Weigh in FAB and CAP beyond BBL

How can this new Peace Council deploy in-depth contemporary analysis to change national consensus for interpreting the nature of the Mindanao conflict itself, and of the community divide or the diverse society? Will the Peace Council weigh in the Framework Agreement on the Bangsamoro (FAB) and Comprehensive Agreement on the Bangsamoro (CAB) substantive deals without acting as pressure group for BBL? If this predominantly Catholic country finds it hard to face up to the ‘undigested history’ of the Moro wars, it must correct a legacy of ‘indelible imprints’ of its colonial past. The odds do not spring from a vacuum: readiness to pass BBL is a clear path but time is running out.

The dimension dealing with “the totality of the government” or “whole of government” is an articulation of sovereignty as social construct. Whereas the MILF panel prefers constructive ambiguity, the GPH panel wants to deal with constitutional flexibilities under partnership initiative. To MILF panel, centrality and ambiguity condition each other in diplomacy over time as in political discourse. This is not a futile academic exercise. Politics of law aside, one of my serious research scholarships was to ‘bring back the state’ in something structurally prior to it. This is reduced at empirical level into:

(1) the ‘mystery of sovereignty’ taken to be given to a unitary entity;                                                                            (2) the genealogy of ‘earned sovereignty’ for consolidation of the state as its unitary character and property; and                                                                                                                                                                (3) the newly recast ‘conditional sovereignty’ made to apply on a global basis.

Deconstructing the conceptual vocabularies means unraveling the foundational tenets of the Republic. Pragmatism enables us to arrive at minimal consensus to define totality of relationships based on the modernizing model of asymmetry (de facto and de jure). It is forged in the collective set of protocols: BBL as embedded in the legal understanding of the state system.

Can FAB and CAB, without legislation, become part of domestic law? Or, does the Constitution accord the peace pacts the status only of domestic law? Altogether the FAB and CAB and BBL take broad leeway to define contested constitutional issues that minimize how central authority might imperil public trust. I submit that Congress has the organic mandate to pass the BBL as “An Act of Exception”. It is premised on Article X of the Constitution on three counts: one, enumerated areas for law-making competence; two, an amendatory process requiring a plebiscite; and three, a requisite qualified majority votes. The clue to constitutional bodies only suggests openness to interpretations of newly listed power sharing. Crafting joint authority wielded over the Bangsamoro can be formulated in IGR (Inter-Governmental Relations) for a parliamentary system in the area of autonomy.
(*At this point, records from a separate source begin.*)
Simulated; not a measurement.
{"series": "Ions by the loss of Me from OsMeₙ, in the gas", "what_changes": "the number of Me ligands, n", "about": "These values are gathered from the members' own records, and the series may have further members that aren't given here. A pair of members is compared in the methods that have both. The methods disagree on it if two put it in opposite orders, each by more than any stated margin, and it's otherwise too close to tell if one is within that margin. Signs are counted likewise. A percentage is null where the mean size is within the margin. Agreement between methods doesn't show that they're right.", "quantities": [{"quantity": "the threshold at 0 K of dissociative attachment, with the electron on what is lost, in eV", "methods_and_checks": ["A threshold is the least energy that an electron has to bring for the parts at rest, with no barrier or resonance calculated, and a negative one means that the step gives out energy. Single points in PySCF, in a triple-zeta basis with diffuse functions (quadruple zeta for CCSD(T)), on ωB97X-D3(BJ) structures, with a shared spin–orbit shift and, unless the value is vertical, zero-point energy. A member may never have been made. Thresholds of attachment aren't checked against measurements."], "members": [{"member": "e⁻ + OsMe → Os + CH3⁻", "ωB97M-V": 2.37, "PBE0-D3(BJ)": 2.69, "r²SCAN-D4": 2.83, "B2GP-PLYP-D3(BJ)": 2.53, "CCSD(T)": 2.31}, {"member": "e⁻ + OsMe2 → OsMe + CH3⁻", "ωB97M-V": 2.63, "PBE0-D3(BJ)": 2.81, "r²SCAN-D4": 2.84, "B2GP-PLYP-D3(BJ)": 2.75, "CCSD(T)": 2.58}, {"member": "e⁻ + OsMe3 → OsMe2 + CH3⁻", "ωB97M-V": 2.54, "PBE0-D3(BJ)": 2.76, "r²SCAN-D4": 2.72, "B2GP-PLYP-D3(BJ)": 2.67, "CCSD(T)": 2.52}, {"member": "e⁻ + OsMe4 → OsMe3 + CH3⁻", "ωB97M-V": 2.86, "PBE0-D3(BJ)": 3.02, "r²SCAN-D4": 3.02, "B2GP-PLYP-D3(BJ)": 3.05, "CCSD(T)": 2.92}], "agreement": {"margin": 0.05, "all methods": {"on_each_member's_sign": {"agree": 4, "disagree": 0}, "on_each_pair's_order": {"agree": 3, "disagree": 1, "too_close_to_tell": 2}}, "PBE0-D3(BJ) against ωB97M-V": {"on_each_member's_sign": {"agree": 4, "disagree": 0}, "on_each_pair's_order": {"agree": 5, "disagree": 0, "too_close_to_tell": 1}, "mean_difference": 0.22, "mean_absolute_difference_as_percent_of_the_mean_size": 8.5, "mean_absolute_difference_in_changes_between_members_as_percent_of_their_mean_size": 33.3}, "r²SCAN-D4 against ωB97M-V": {"on_each_member's_sign": {"agree": 4, "disagree": 0}, "on_each_pair's_order": {"agree": 4, "disagree": 1, "too_close_to_tell": 1}, "mean_difference": 0.253, "mean_absolute_difference_as_percent_of_the_mean_size": 9.7, "mean_absolute_difference_in_changes_between_members_as_percent_of_their_mean_size": 59.6}, "B2GP-PLYP-D3(BJ) against ωB97M-V": {"on_each_member's_sign": {"agree": 4, "disagree": 0}, "on_each_pair's_order": {"agree": 6, "disagree": 0}, "mean_difference": 0.15, "mean_absolute_difference_as_percent_of_the_mean_size": 5.8, "mean_absolute_difference_in_changes_between_members_as_percent_of_their_mean_size": 15.4}, "CCSD(T) against ωB97M-V": {"on_each_member's_sign": {"agree": 4, "disagree": 0}, "on_each_pair's_order": {"agree": 6, "disagree": 0}, "mean_difference": -0.0175, "mean_absolute_difference_as_percent_of_the_mean_size": 1.8, "mean_absolute_difference_in_changes_between_members_as_percent_of_their_mean_size": 25.0}}}, {"quantity": "the threshold at 0 K of dissociative ionisation, in eV", "methods_and_checks": ["A threshold is the least energy that an electron has to bring for the parts at rest, with no barrier or resonance calculated, and a negative one means that the step gives out energy. Single points in PySCF, in a triple-zeta basis with diffuse functions (quadruple zeta for CCSD(T)), on ωB97X-D3(BJ) structures, with a shared spin–orbit shift and, unless the value is vertical, zero-point energy. A member may never have been made. The check that follows covers only the members that are marked as within it. On 16 measured thresholds of dissociative ionisation (of halomethanes, three hydrides and three carbonyls), ωB97M-V is off by a mean of 0.25 eV (2.1%), which passes the limit of 3% that was set beforehand, as do its trends."], "members": [{"member": "e⁻ + OsMe → Os⁺ + CH3 + 2 e⁻", "ωB97M-V": 10.96, "PBE0-D3(BJ)": 10.8, "r²SCAN-D4": 10.93, "B2GP-PLYP-D3(BJ)": 10.88, "CCSD(T)": 10.7}, {"member": "e⁻ + OsMe2 → OsMe⁺ + CH3 + 2 e⁻", "ωB97M-V": 10.53, "PBE0-D3(BJ)": 10.42, "r²SCAN-D4": 10.5, "B2GP-PLYP-D3(BJ)": 10.53, "CCSD(T)": 10.45}, {"member": "e⁻ + OsMe3 → OsMe2⁺ + CH3 + 2 e⁻", "ωB97M-V": 10.09, "PBE0-D3(BJ)": 10.08, "r²SCAN-D4": 9.98, "B2GP-PLYP-D3(BJ)": 10.13, "CCSD(T)": 10.11}, {"member": "e⁻ + OsMe4 → OsMe3⁺ + CH3 + 2 e⁻", "ωB97M-V": 10.06, "PBE0-D3(BJ)": 10.01, "r²SCAN-D4": 9.84, "B2GP-PLYP-D3(BJ)": 10.12, "CCSD(T)": 10.15}], "agreement": {"margin": 0.05, "all methods": {"on_each_member's_sign": {"agree": 4, "disagree": 0}, "on_each_pair's_order": {"agree": 5, "disagree": 0, "too_close_to_tell": 1}}, "PBE0-D3(BJ) against ωB97M-V": {"on_each_member's_sign": {"agree": 4, "disagree": 0}, "on_each_pair's_order": {"agree": 5, "disagree": 0, "too_close_to_tell": 1}, "mean_difference": -0.0825, "mean_absolute_difference_as_percent_of_the_mean_size": 0.8, "mean_absolute_difference_in_changes_between_members_as_percent_of_their_mean_size": 16.2}, "r²SCAN-D4 against ωB97M-V": {"on_each_member's_sign": {"agree": 4, "disagree": 0}, "on_each_pair's_order": {"agree": 5, "disagree": 0, "too_close_to_tell": 1}, "mean_difference": -0.0975, "mean_absolute_difference_as_percent_of_the_mean_size": 0.9, "mean_absolute_difference_in_changes_between_members_as_percent_of_their_mean_size": 20.7}, "B2GP-PLYP-D3(BJ) against ωB97M-V": {"on_each_member's_sign": {"agree": 4, "disagree": 0}, "on_each_pair's_order": {"agree": 5, "disagree": 0, "too_close_to_tell": 1}, "mean_difference": 0.005, "mean_absolute_difference_as_percent_of_the_mean_size": 0.4, "mean_absolute_difference_in_changes_between_members_as_percent_of_their_mean_size": 14.6}, "CCSD(T) against ωB97M-V": {"on_each_member's_sign": {"agree": 4, "disagree": 0}, "on_each_pair's_order": {"agree": 5, "disagree": 0, "too_close_to_tell": 1}, "mean_difference": -0.0575, "mean_absolute_difference_as_percent_of_the_mean_size": 1.1, "mean_absolute_difference_in_changes_between_members_as_percent_of_their_mean_size": 36.6}}}, {"quantity": "the threshold at 0 K of dissociative attachment, with the electron on what remains, in eV", "methods_and_checks": ["A threshold is the least energy that an electron has to bring for the parts at rest, with no barrier or resonance calculated, and a negative one means that the step gives out energy. Single points in PySCF, in a triple-zeta basis with diffuse functions (quadruple zeta for CCSD(T)), on ωB97X-D3(BJ) structures, with a shared spin–orbit shift and, unless the value is vertical, zero-point energy. A member may never have been made. Thresholds of attachment aren't checked against measurements."], "members": [{"member": "e⁻ + OsMe → Os⁻ + CH3", "ωB97M-V": 1.68, "PBE0-D3(BJ)": 1.59, "r²SCAN-D4": 1.53, "B2GP-PLYP-D3(BJ)": 1.59, "CCSD(T)": 1.45}, {"member": "e⁻ + OsMe2 → OsMe⁻ + CH3", "note": "The quintet of OsMe⁻ lies too close to its triplet to be sure of its spin. In the reference determinant of B2GP-PLYP-D3(BJ), OsMe⁻ is a mixture of spins (⟨S²⟩ is 2.32, against 2.00 for a pure triplet), which makes B2GP-PLYP-D3(BJ) less sure.", "ωB97M-V": 1.75, "PBE0-D3(BJ)": 1.71, "r²SCAN-D4": 1.63, "B2GP-PLYP-D3(BJ)": 1.75, "CCSD(T)": 1.52}, {"member": "e⁻ + OsMe3 → OsMe2⁻ + CH3", "ωB97M-V": 1.45, "PBE0-D3(BJ)": 1.73, "r²SCAN-D4": 1.73, "B2GP-PLYP-D3(BJ)": 1.6, "CCSD(T)": 1.38}, {"member": "e⁻ + OsMe4 → OsMe3⁻ + CH3", "ωB97M-V": 2.2, "PBE0-D3(BJ)": 2.26, "r²SCAN-D4": 2.16, "B2GP-PLYP-D3(BJ)": 2.12, "CCSD(T)": 1.98}], "agreement": {"margin": 0.05, "all methods": {"on_each_member's_sign": {"agree": 4, "disagree": 0}, "on_each_pair's_order": {"agree": 4, "disagree": 2}}, "PBE0-D3(BJ) against ωB97M-V": {"on_each_member's_sign": {"agree": 4, "disagree": 0}, "on_each_pair's_order": {"agree": 4, "disagree": 1, "too_close_to_tell": 1}, "mean_difference": 0.0525, "mean_absolute_difference_as_percent_of_the_mean_size": 6.6, "mean_absolute_difference_in_changes_between_members_as_percent_of_their_mean_size": 52.2}, "r²SCAN-D4 against ωB97M-V": {"on_each_member's_sign": {"agree": 4, "disagree": 0}, "on_each_pair's_order": {"agree": 4, "disagree": 2}, "mean_difference": -0.0075, "mean_absolute_difference_as_percent_of_the_mean_size": 8.3, "mean_absolute_difference_in_changes_between_members_as_percent_of_their_mean_size": 59.1}, "B2GP-PLYP-D3(BJ) against ωB97M-V": {"on_each_member's_sign": {"agree": 4, "disagree": 0}, "on_each_pair's_order": {"agree": 5, "disagree": 0, "too_close_to_tell": 1}, "mean_difference": -0.005, "mean_absolute_difference_as_percent_of_the_mean_size": 4.5, "mean_absolute_difference_in_changes_between_members_as_percent_of_their_mean_size": 34.5}, "CCSD(T) against ωB97M-V": {"on_each_member's_sign": {"agree": 4, "disagree": 0}, "on_each_pair's_order": {"agree": 6, "disagree": 0}, "mean_difference": -0.188, "mean_absolute_difference_as_percent_of_the_mean_size": 10.6, "mean_absolute_difference_in_changes_between_members_as_percent_of_their_mean_size": 21.1}}}]}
[-4.286, 4.461, 15.469], [-2.651, 2.565, 15.482], [-3.939, 0.596, 15.556], [-5.873, -0.388, 15.675], [-6.998, -2.185, 15.686], [-6.223, 3.303, 15.685], [-2.838, 5.967, 15.864], [-3.203, -1.476, 16.134], [-6.616, -4.39, 16.156], [-5.061, 1.959, 16.712], [-1.715, 4.652, 16.82], [-4.655, -0.212, 17.289], [-1.433, 2.578, 17.321], [-2.652, 0.834, 17.276], [-5.873, -2.068, 17.389], [-5.866, 4.473, 17.342], [-2.596, 7.362, 17.33], [-7.116, 2.629, 17.284], [-3.901, 5.422, 17.339], [-3.466, 3.357, 17.825], [-6.722, 0.613, 17.854], [-3.535, -1.651, 18.457], [-6.774, -4.441, 18.494], [-4.698, 4.65, 19.02], [-7.965, 1.856, 19.066], [-2.705, 5.625, 19.023], [-5.957, 2.798, 19.042], [-4.357, 0.908, 19.006], [-1.113, 3.714, 19.06], [-5.563, -0.903, 19.041], [-2.322, 1.874, 19.023], [-1.931, -0.232, 19.582], [-5.158, -3.034, 19.605], [-3.577, 3.173, 20.168], [-6.806, 0.388, 20.195], [-3.183, 1.054, 20.713], [-6.437, -1.746, 20.773], [-1.154, 2.027, 20.76], [-4.41, -0.781, 20.747], [-4.428, 5.761, 20.735], [-7.645, 2.961, 20.785], [-5.642, 3.923, 20.751], [-2.392, 6.729, 20.757], [-1.979, 4.627, 21.245], [-5.218, 1.812, 21.302], [-2.031, -0.396, 21.93], [-5.293, -3.2, 21.932], [-3.241, 5.926, 22.402], [-6.5, 3.123, 22.532], [-7.714, 1.295, 22.533], [-4.445, 4.06, 22.439], [-2.888, 2.141, 22.415], [-6.111, -0.628, 22.496], [-4.102, 0.323, 22.451], [-0.807, 3.137, 22.492]]}}], "notes_on_the_results": {"known_limit": "This design's search didn't favour stoichiometric faces.", "notes": ["in cells 1, 2 and 3 one or more of the contact's atoms have at least four O neighbours, as in their oxide, which the mixed layer's thickness can miss; the barrier is that of this reacted interface", "in cells 1, 2 and 3 the two interfaces together hold much more O than the semiconductor's formula gives, as the search could add and remove atoms; a real contact with less O to draw on could have another barrier", "the chemical potentials given are in the middle of the range that the two crystals allow; the search could add or remove atoms at those, as if from a reservoir, and the interface energy includes what that gained; had the two crystals been their only source, with pure elements left over, the same cells would give about 2.6 J/m², or less if those elements reacted in turn", "at electron barriers under 0.37 eV the Fermi level is inside r²SCAN's own conduction band, whose electrons may hold the barrier up"]}, "run_times": ["structure search with the learned potential PET-MAD, 3 runs (186 to 223 atoms): 696 to 1,127 s each on 16 vCPUs (AMD EPYC).", "r²SCAN relaxation in our DFT code, 3 runs (186 to 223 atoms): 252 to 486 s each on 16 vCPUs (AMD EPYC, Intel Xeon).", "r²SCAN single point in our DFT code (214 atoms): 1,885 s on 16 vCPUs (AMD EPYC).", "r²SCAN single point in our DFT code, 2 runs (186 to 223 atoms): 432 to 699 s each on 16 vCPUs (Intel Xeon)."]}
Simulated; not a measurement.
{"formula": "La3Mg3AuTl2", "space_group": "P-62m", "property": "optical response and colour of a metal", "method": {"name": "r²SCAN", "program": "dft", "known_error": "In our tests on 21 metals, its reflectance near 633 nm missed the measured one by 4 percentage points in the median, but by 19 to 28 in copper, TiN and AuAl₂, and in an earlier test by 38 in VN."}, "notes": ["The spectrum is that of independent particles, without local fields or spin–orbit coupling. The free electrons' damping isn't calculated, but taken as 0.1 eV. The transitions between bands are smeared by 0.1 eV, and their lifetimes, which would smooth peaks and dips, are left out.", "A reflectance is a flat surface's at normal incidence, and the colour is that of its mirror reflection in daylight. They and ε are means over polarisations. The film is free-standing and has that mean ε, and the sunlight is AM1.5G. The sphere is far smaller than the wavelength, and a value for a range is a mean over photon energy.", "r²SCAN misplaces the f levels of La, so the transitions from or to them are unreliable.", "The lowest plasmon is taken as the first energy at which ε₁ rises through zero with an ε₂ under 2, or under 5 if that zero is sharp. The strongest peak of energy loss can lie far higher. Over 8 eV ε₁ often grazes zero, so the plasmon can be many eV wide, and another zero could have counted. Its energy hasn't been tested against measurement."], "values": {"unscreened_plasma_energy_of_free_electrons_eV": 2.44, "least_unscreened_plasma_energy_over_polarisations_eV": 1.81, "polarisation_of_plasmon_and_onset": "along c", "lowest_plasmon_eV": 11.1, "interband_onset_eV": null, "reflectance_percent": {"450 nm": 54, "550 nm": 57, "633 nm": 60, "650 nm": 59}, "permittivity_at_633_nm": {"ε1": -5.5, "ε2": 22}, "interband_ε2": {"0.5 eV": 48, "0.75 eV": 42, "1 eV": 32, "1.25 eV": 26, "1.5 eV": 24, "2 eV": 21, "3 eV": 8.0, "5 eV": 7.6}, "plasmonic_quality_−ε1/ε2_at_633_nm": 0.25, "colour_CIELAB": {"L*": 81, "a*": 0, "b*": 4, "C*": 4}, "sunlight_absorbed_by_an_opaque_piece_percent": 43, "daylight_through_a_10_nm_film_percent": 26, "width_of_hyperbolic_range_eV": 0.0, "absorption_of_a_small_sphere_in_water_um2_per_um3": {"400 to 700 nm": 21, "700 to 1350 nm": 5.6}, "mean_interband_ε2_from_800_to_2500_nm": 33}, "structure": {"cell": {"a": 7.804, "c": 4.715}, "sites": [["La", "3f", 0.407, 0, 0], ["Mg", "3g", 0.7698, 0, 0.5], ["Au", "1a", 0, 0, 0], ["Tl", "2d", "1/3", "2/3", 0.5]], "relaxed_in": "r²SCAN", "starting_structure": "a calculated one from the Open Quantum Materials Database"}, "ground_state": {"method": "r²SCAN", "program": "dft", "energy_above_hull_meV_per_atom": 5, "magnetic_order": "none"}, "notes_on_the_results": {"notes": ["The free electrons' plasma energy is 2.44 eV (1.8 across c and 3.4 along c). The plasmon is given for light polarised along c, where the crystal conducts best. That polarisation's ε₁ first rises through zero at 1.20 eV, but with an ε₂ of 17 that is too damped to count as a plasmon. The lowest zero that is sharp, or has little loss, is the plasmon at 11.10 eV.", "Up to 8 eV, the mean ε₂ of the transitions between bands has a local peak of 9.2 at 4.4 eV. For light polarised along c, the ε₂ of the transitions between bands is already over 1 at 0.3 eV, the lowest energy that is looked at, so no onset is given. A clear window, in which it stays under 1 just above the plasmon, is looked for only where the plasmon lies under 5 eV.", "At 633 nm, by axis, ε is −8.7 + 25i across c and 0.95 + 17i along c. Depending on the polarisation, it reflects 64% across c and 50% along c, a contrast of 14 points.", "Between 0.5 and 5 eV, a small sphere of it in water absorbs with its most prominent peak at 3.47 eV, where its cross-section for each volume is 51 μm² per μm³ and ε is −2.7 + 5.9i for the polarisation that absorbs most. By 5 eV that cross-section has risen further, to 70. The sphere's plasmon needs ε₁ near −3.5 and a small ε₂.", "From 0.3 eV, the lowest energy that is looked at, to 1.19 eV, ε₁ is negative for one polarisation and positive for another, and that is the widest of several such stretches. But to count as hyperbolic it has to be larger in size than ε₂ in both, and no such range is 0.05 eV wide. Within that stretch it comes nearest at 0.68 eV, where ε is 14 + 45i across c and −17 + 48i along c."]}, "run_times": {"this_property": ["r²SCAN single point with independent-particle optics (9 atoms, 324 k-points, 160 bands, k·p interpolation between the k-points): 73 s on 4 vCPUs (Intel Xeon)."]}}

Taking the next step sans Charter Change

We are aware of the 72-page memorandum on the conduct of peace negotiations offered during the MOA-AD litigation by current CJ Sereno (then a lawyer for the petitioners). Former CJ Panganiban in his PDI column page has cited this document, as one vital reference for BBL. I traced this position to the logic of Westphalian system of authority and power (now hegemonic in modern world politics). But there have been gaps that exist in different political order. With due respect, it is pivotal not to confuse order with hierarchy, and the equally problematic identification of the state with nation in modernity. Most notable is an exceptional model of American negativity system; therefore, a key to understanding the Philadelphian experiment is republicanism. The time has come to rectify a major flaw that lies in the presidential-adaptation of a republican state system of ‘unity without union’ to reflect the Bangsamoro dimension. (Datu Michael O. Mastura is Mastura is President of the Sultan Kudarat Islamic Academy. He was a member of the 1971 Constitutional Convention, and served as Congressman of the 1st district of Maguindanao from 1987 to 1995. He served as senior member of the MILF peace panel and chairs its Advocacy Committee. He contributes analyses and commentaries to MindaNews.)